Unidata - To provide the data services, tools, and cyberinfrastructure leadership that advance Earth system science, enhance educational opportunities, and broaden participation. Unidata
         
  advanced  
 

LEAD Status Report

September 2005

Tom Baltzer
Brian Kelly
Doug Lindholm
Mohan Ramamurthy
Anne Wilson

LEAD 2 Year Site Review Held in July

During the first part of this summer the LEAD project was heavily focused on the project's two year site review. This major review, held at NCSA in July, involved presentations to NSF representatives and a panel of reviewers.

Unidata's major efforts in preparation for this meeting included
The panel seemed pleased with LEAD's efforts. Indeed, one outcome is that NSF is providing additional funding for two students: one at CAPS to study dynamically adaptive Numerical Weather Prediction (NWP) and one at Indiana University to study issues pertaining to streaming data. The panel recommended strongly that LEAD focus on use of streaming data and dynamic workflows.

Unidata LEAD Test Bed

The LEAD test bed is being built out to a 40 terabyte storage array that will be a primary storage repository for the LEAD effort and the Unidata Community, housing large quantities of IDD data and LEAD generated data products.
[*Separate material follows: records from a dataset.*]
Simulation summary

r2SCAN meta-GGA gives the (110) surface of ScB4 (space group P4/mbm) (ending in half a plane of Sc2B2 over B) a scalar surface stress ½ Tr f (positive if tensile) of 0.3 N/m.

Computed values

When MnTi2O6 in P42/mnm is calculated with r2SCAN+U, the shear modulus is 121 GPa and the Young's modulus is 310 GPa.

DFT results

KWCl$_6$ (space group C2/c, #15) was studied in r2SCAN+U+rVV10, where its splitting between the top valence band and the next same-spin band equals 0.00 eV.
Zr$_3$(AsO$_4$)$_4$(O$_2$)$_2$ (space group P$\bar{1}$, #2) was studied in DFT-r2SCAN, where its splitting between the top valence band and the next same-spin band equals 0.00 eV.
La$_7$RuBr$_{12}$ (space group R$\bar{3}$, #148) was studied in r2SCAN+rVV10, where its splitting between the top valence band and the next same-spin band equals 0.14 eV.
NaTlNpS$_3$ (space group P2$_1$/m, #11) was studied in r2SCAN+rVV10, where its splitting between the top valence band and the next same-spin band equals 0.00 eV.
Within r2SCAN+U, Na$_2$Co$_3$O$_6$ (space group C2/m, #12) is found to have a splitting between the top valence band and the next same-spin band of 0.00 eV.
PbNpIrO$_6$ (space group P$\bar{3}$1c, #163) was studied in DFT-r2SCAN, where its splitting between the top valence band and the next same-spin band equals 0.00 eV.
Within r2SCAN+rVV10, K$_3$BiNp$_2$Se$_6$ (space group C2/m, #12) is found to have a splitting between the top valence band and the next same-spin band of 0.00 eV.
Within r2SCAN+U, MgCoFe$_2$Ti$_3$(PO$_4$)$_6$ (space group P1, #1) is found to have a splitting between the top valence band and the next same-spin band of 0.24 eV and a separation of the valence-band edges of the two spin channels of 2.27 eV.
DFT results

Calculations on Sc3Ta3Al2N2 in Amm2 (+2% uniaxial strain along [100]) with MACE-MPA-0 (machine-learned potential) yield a volume of 16.0 Å³ per atom.
With LAK, we obtain for Pb<sub>5</sub>CdTe<sub>6</sub> in C2/m a volume of 36.3 Å³ per atom.
With GGA-PBEsol, we obtain for CrMoN2 in Cm (+2.4% biaxial strain in the (100) plane) a volume of 9.2 Å³ per atom.
Calculations on MnAuSi in Cm with GGA-PBE yield a volume of 15.1 Å³ per atom.
Calculations on ordered Ge<sub>0.25</sub>Sn<sub>0.75</sub>O<sub>2</sub> in C2/m with r²SCAN yield a volume of 11.4 Å³ per atom.
When InP (F-43m) is measured, the volume is 25.41 Å³/atom (diffraction). With PET-OMat-S (machine-learned potential), we obtain for indium phosphide (InP) in R-3m a volume of 26.6 Å³ per atom.
With WC, we obtain for ordered W<sub>0.5</sub>Mo<sub>0.5</sub>S<sub>3</sub> in P4mm a volume of 28.8 Å³ per atom.
Calculations on HfZrTiN<sub>3</sub> in C2/c with MACE-MPA-0 (machine-learned potential) yield a volume of 11.3 Å³ per atom.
Simulation summary

| formula | space group | case | theory | remark | result |
|---|---|---|---|---|---|
| RuPt<sub>2</sub>CuAl<sub>8</sub> | P422, No. 89 | neutral antisite ruthenium on the platinum sublattice (RuPt) (next to 8 Al and 2 Cu), supercell size: 24 atoms | LDA | - | D(E) averaged from about 0.4 eV below to about 0.4 eV above E<sub>F</sub> 0.426 states/eV per atom |
| Y<sub>2</sub>RuFeSi<sub>2</sub> | P-4m2, No. 115 | substitutional lead on the silicon site (PbSi), 1/8 substitution | PBEsol | - | D(E) averaged from about 0.4 eV below to about 0.4 eV above E<sub>F</sub> 0.855 states/eV per atom |
| TiTaAl<sub>2</sub> | P4/mmm, No. 123 | neutral tantalum vacancy defect (VTa), supercell size: 32 atoms | r²SCAN | - | D(E) averaged from about 0.4 eV below to about 0.4 eV above E<sub>F</sub> 0.582 states/eV per atom |
| VMo<sub>2</sub>CrN<sub>4</sub> | P3m1, No. 156 | substitutional tantalum on the vanadium site (Ta<sub>V</sub>), 1/4 substitution | vdW-DF2 | - | D(E) averaged from about 0.4 eV below to about 0.4 eV above E<sub>F</sub> 0.430 states/eV per atom; total magnetization of the cell 0.003 Bohr magnetons; maximum spin magnetic moment on a single atom 0.001 Bohr magnetons |
| Mg<sub>3</sub>HfZr<sub>12</sub> | P4/mmm, No. 123 | neutral zirconium vacancy defect (VZr) (site 4 of 5), supercell size: 32 atoms | r²SCAN-L | - | D(E) averaged from about 0.4 eV below to about 0.4 eV above E<sub>F</sub> 1.219 states/eV per atom |
| Ca<sub>2</sub>CoNiN<sub>2</sub> | Pmmm, No. 47 | neutral nitrogen vacancy defect (VN) (next to 2 Co), supercell size: 24 atoms | r²SCAN | doubtful: the cells may be in different spin or electronic states, so their differences needn't come from the stated change | D(E) averaged from about 0.4 eV below to about 0.4 eV above E<sub>F</sub> 0.375 states/eV per atom |
| TaNb<sub>2</sub>W<sub>5</sub> | I4/mmm, No. 139 | - | r²SCAN | - | D(E) averaged from about 0.4 eV below to about 0.4 eV above E<sub>F</sub> 0.515 states/eV per atom |
| WMo<sub>4</sub>N<sub>5</sub> | P-6m2, No. 187 | neutral nitrogen vacancy defect (VN) (site 2 of 3), supercell size: 40 atoms | HSE06 | - | D(E) averaged from about 0.4 eV below to about 0.4 eV above E<sub>F</sub> 0.410 states/eV per atom |
| Ba<sub>2</sub>Mg<sub>3</sub>Si<sub>4</sub> | P-1, No. 2 | - | rMS-RPBEl | - | D(E) averaged from about 0.4 eV below to about 0.4 eV above E<sub>F</sub> 0.258 states/eV per atom |
| IrNi2CuAl4 | Pmm2 | Au substituting for Ni (site 2 of 4), 25% Au | HSE06 | - | D(E) averaged from about 0.4 eV below to about 0.4 eV above E<sub>F</sub> 0.219 states/eV per atom |
| Ba<sub>2</sub>Au<sub>6</sub>Ge<sub>3</sub> | P31m, No. 157 | neutral germanium vacancy defect (VGe), supercell size: 33 atoms | PBEsol | - | D(E) averaged from about 0.4 eV below to about 0.4 eV above E<sub>F</sub> 0.391 states/eV per atom |
| Cu5Si2S7 | C2 | neutral N interstitial, 28-atom cell | r²SCAN | - | D(E) averaged from about 0.4 eV below to about 0.4 eV above E<sub>F</sub> 0.371 states/eV per atom |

## Nb₂Ti₂CN₃ (C2/m, no. 12), (010) facet, d_slab = 4.6 Å
PET-OMat-S (machine-learned potential) results
surface energy per unit area: 2.59 J/m²

## fluorite cerium dioxide, (110) facet, d_slab = 9.5 Å
PBEsol+D3(BJ)+U results
remark: doubtful: it includes the strain energy of another functional's geometry
surface energy per unit area: 1.71 J/m²
experimental value: CeO2 (Fm-3m): mean surface energy 1.16 J/m² (surface enthalpy, anhydrous surface, averaged over facets, calorimetry on nanoparticles)

## Ir₂Sc₄Si (R3̄m, no. 166), (0001) facet, d_slab = 14.6 Å
MACE-MPA-0 (machine-learned potential) results
surface energy per unit area: 1.11 J/m²

## AlPt₄Sc₂Si (Amm2, no. 38), (010) facet, d_slab = 7.1 Å
DFT-HSE06 results
remark: doubtful: it includes the strain energy of another functional's geometry
surface energy per unit area: 1.92 J/m²

## Fr₂AsOF₅ (I4mm, no. 107), (100) facet, d_slab = 9.5 Å
DFT-PBEsol results
remark: doubtful: the cell isn't fully relaxed
surface energy per unit area: 0.13 J/m²

## Bi₄S₅Se (C2/m, no. 12), (010) facet, d_slab = 8.1 Å
DFT-r2SCAN results
surface energy per unit area: 0.25 J/m²

## Sc2GeN (P63/mmc), (11-20) surface, 8.0 Å film
DFT (LDA) results
remark: doubtful: it includes the strain energy of another functional's geometry
surface energy per unit area: 1.94 J/m²

## Na2CdGeO4 (I-4), (100) surface, 12.8 Å film
DFT-HSE06 results
remark: doubtful: it includes the strain energy of another functional's geometry
surface energy per unit area: 0.96 J/m²

## HoNi2B2C (I4/mmm), (100) surface, 5.2 Å film
SevenNet-0 (machine-learned potential) results
surface energy per unit area: 1.68 J/m²

## La3NPBi (P21/m), (010) surface, 8.6 Å film
DFT-r2SCAN results
surface energy per unit area: 0.93 J/m²

## NiPd₃Co₃ (R3m, no. 160), (112̄0) facet, d_slab = 6.5 Å
DFT-PBEsol results
surface energy per unit area: 2.11 J/m²

## Sn₃Pt₂Sc₃ (P6̄2m, no. 189), (101̄0) facet, d_slab = 19.3 Å
r²SCAN+SOC results
remark: doubtful: it includes the strain energy of another functional's geometry
surface energy per unit area: 1.43 J/m²

## MoTa₃Si₂ (Fmm2, no. 42), (110) facet, d_slab = 4.3 Å
DFT (LDA) results
remark: doubtful: it includes the strain energy of another functional's geometry
surface energy per unit area: 2.65 J/m²

## Sc2Mn2CSi2 (I4/mmm), (100) surface, 9.4 Å film
PET-OMat-S (machine-learned potential) results
surface energy per unit area: 1.61 J/m²

## WTi₂Si₂ (P4/mbm, no. 127), (101) facet, d_slab = 10.6 Å
r²SCAN+SOC results
surface energy per unit area: 2.63 J/m²

## AlIrF₆ (R3̄, no. 148), (101̄0) facet, d_slab = 7.1 Å
DFT (LDA) results
remark: doubtful: it includes the strain energy of another functional's geometry
surface energy per unit area: 1.46 J/m²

| formula | symmetry | system | method | result |
|---|---|---|---|---|
| rhombohedral CoPtNiSi3 | R3m, no. 160 | neutral Pt antisite on the Ni site (PtNi), 24-atom supercell, elemental reference states | DFT-PBEsol | formation energy 0.1 eV |
| tetragonal Sr2PdPt3Sb4 | P-4m2, no. 115 | neutral Sb antisite on the Sr site (SbSr), 30-atom simulation cell | TM | density of states within about 0.4 eV of the Fermi level 0.435 states/eV per atom |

Hourly ADAS analysis output at 27 km resolution generated by Oklahoma University in netcdf format is now being ftp'ed to the Unidata LEAD test bed where it will be cataloged and made publicly available. Additionally, the compute infrastructure on the Unidata LEAD testbed is being built out to facilitate end-to-end NWP by running the ARPS Data Assimilation System (ADAS) to assimilate local observations in the IDD streams and making WRF model predictions using those ADAS-generated initial and boundary conditions. At present, WRF predictions on the Unidata testbed are being made using an alternate procedure, namely, the WRF Standard Initialization (WRFSI) system, along with the 40-km operational NAM output.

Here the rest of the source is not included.